Opinion
December 7, 2000.
Appeal from a judgment of the County Court of Chemung County (Buckley, J.), rendered September 28, 1998, convicting defendant upon his plea of guilty of the crimes of unauthorized use of a motor vehicle in the third degree, grand larceny in the fourth degree and driving while intoxicated.
Pasquale La Pietra, Latham, for appellant.
John R. Trice, District Attorney (Adam M. Gee of counsel), Elmira, for respondent.

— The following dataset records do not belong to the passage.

First-principles data

compound	symmetry	system	theory	ionization energy [eV]	lab value
monoclinic ordered YGa0.5Al0.5N2 (0 1 0)	#8	7.0 Å film	DFT-PBEsol	3.7	-
rock-salt potassium chloride (1 1 0)	#225	11.0 Å film	DFT-PBEsol	5.8	KCl (Fm-3m): ionisation energy 8.72 eV (photoelectric threshold)
cubic Ag2O	Pn-3m	(111) surface, 5.4 Å film	DFT-PBEsol	5.4	-
orthorhombic ordered HgSe0.5Te0.5 (1 1 0)	#26	7.7 Å film	PBE+D4	5.0	-
orthorhombic Pb2CdAs2 (1 0 0)	#36	6.7 Å film	DFT-PBE	4.1	-
orthorhombic CdZn2Se3 (0 1 0)	#44	18.7 Å film	PBEsol+D3(BJ)	5.7	-
alpha-quartz germanium oxide (0001)	-	7.7 Å film	DFT-PBE	8.2	-
GaAl2P3	Imm2	(010) surface, 11.6 Å film	DFT-PBEsol	5.5	-
rhombohedral MgS2 (11-20)	#166	7.9 Å film	hybrid DFT (HSE06)	5.9	-
hexagonal InAlO3 (10-10)	#194	5.6 Å film	DFT-PBEsol	6.1	-
orthorhombic SiO2 (silicon dioxide)	#33	(0 1 0)-oriented surface, 17.8 Å film	DFT-PBE	8.1	SiO2 (amorphous): ionisation energy 9.4 eV
CuPt-ordered Ga0.5Al0.5As (11-20)	-	4.1 Å film	DFT-PBE	5.4	-
rhombohedral ordered In0.2Ga0.6Al0.2P (11-20)	#160	3.9 Å film	DFT-PBEsol	5.7	-
orthorhombic In3PAsSb (0 1 0)	#44	4.4 Å film	hybrid DFT (HSE06)	5.2	-
chalcopyrite AGS (1 1 0)	-	6.0 Å film	DFT (LDA)	6.3	-
In2GaP2As	P3m1	(11-20) surface, 6.2 Å film	DFT-PBEsol	5.2	-
orthorhombic Sr2Ge (distrontium germanide)	#62	(0 1 0)-oriented surface, 10.2 Å film	revPBE+D3	1.4	-
orthorhombic AIS (0 1 0)	-	4.1 Å film	SCAN	6.2	-
Mg2CdZn3O6	P31m	(10-10) surface, 5.0 Å film	DFT-PBEsol	5.8	-
zinc-blende gallium(III) phosphide (1 1 0)	-	9.7 Å film	HSE06@PBE	5.8	ionisation energy 6.01 eV ((110) face)
orthorhombic ordered Ge0.5Si0.5O2 (1 0 0)	#31	6.9 Å film	PBE+D3(BJ)	6.7	-
SrMgSeTe	R3m	(11-20) surface, 8.7 Å film	hybrid DFT (HSE06)	5.1	-
Ge3Si	P3m1	(11-20) surface, 8.0 Å film, hydrogen-capped	hybrid DFT (HSE06)	5.1	-
orthorhombic silver(I) sulfate (0 0 1)	-	9.2 Å film	LAK	6.7	-
α-germanium (1 1 1)	-	10.0 Å film, hydrogen-capped	DFT-PBE	4.5	-
trigonal ordered Ba0.5Ca0.5Ga2P2 (11-20)	#164	3.9 Å film	DFT-PBE	3.3	-
CuPt-ordered In0.5Ga0.5Sb (11-20)	-	4.5 Å film	DFT-PBE	4.8	-
rhombohedral BiSb (bismuth antimonide)	#160	(11-20)-oriented surface, 11.1 Å film	DFT-PBEsol	4.4	-
CdI2-type magnesium iodide	-	2D slab, 4 layers	HSE06@PBE	7.0	-
rhombohedral Sb2Te3 (antimony tritelluride)	#166	2D slab, 1 layer	rSCAN	5.0	-
tetragonal Pb3S2Se (1 1 0)	#139	6.1 Å film	DFT-PBE	4.4	-
rhombohedral PbSnSSe (11-20)	#160	6.4 Å film	DFT-PBE	4.4	-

Before: Mercure, J.P., Crew III, Carpinello and Rose, JJ.
MEMORANDUM AND ORDER
In satisfaction of a six-count indictment, defendant pleaded guilty to the crimes of unauthorized use of a motor vehicle in the third degree, driving while intoxicated and grand larceny in the fourth degree. Defendant was sentenced as a second felony offender to concurrent terms of incarceration aggregating 2 to 4 years to be served as a parole supervision sentence at a drug treatment campus pursuant to CPL 410.91. Defendant appeals, contending that the sentence imposed was harsh and excessive given his poor impulse control due to alcoholism, youth and lack of guidance. Contrary to defendant's contention, we find no reason to disturb the agreed-upon sentence, especially in light of defendant's criminal history and the favorable nature of the plea agreement (see, People v. Moore, 270 A.D.2d 715, lv denied 95 N.Y.2d 800; People v. Shaw, 217 A.D.2d 714).
ORDERED that the judgment is affirmed.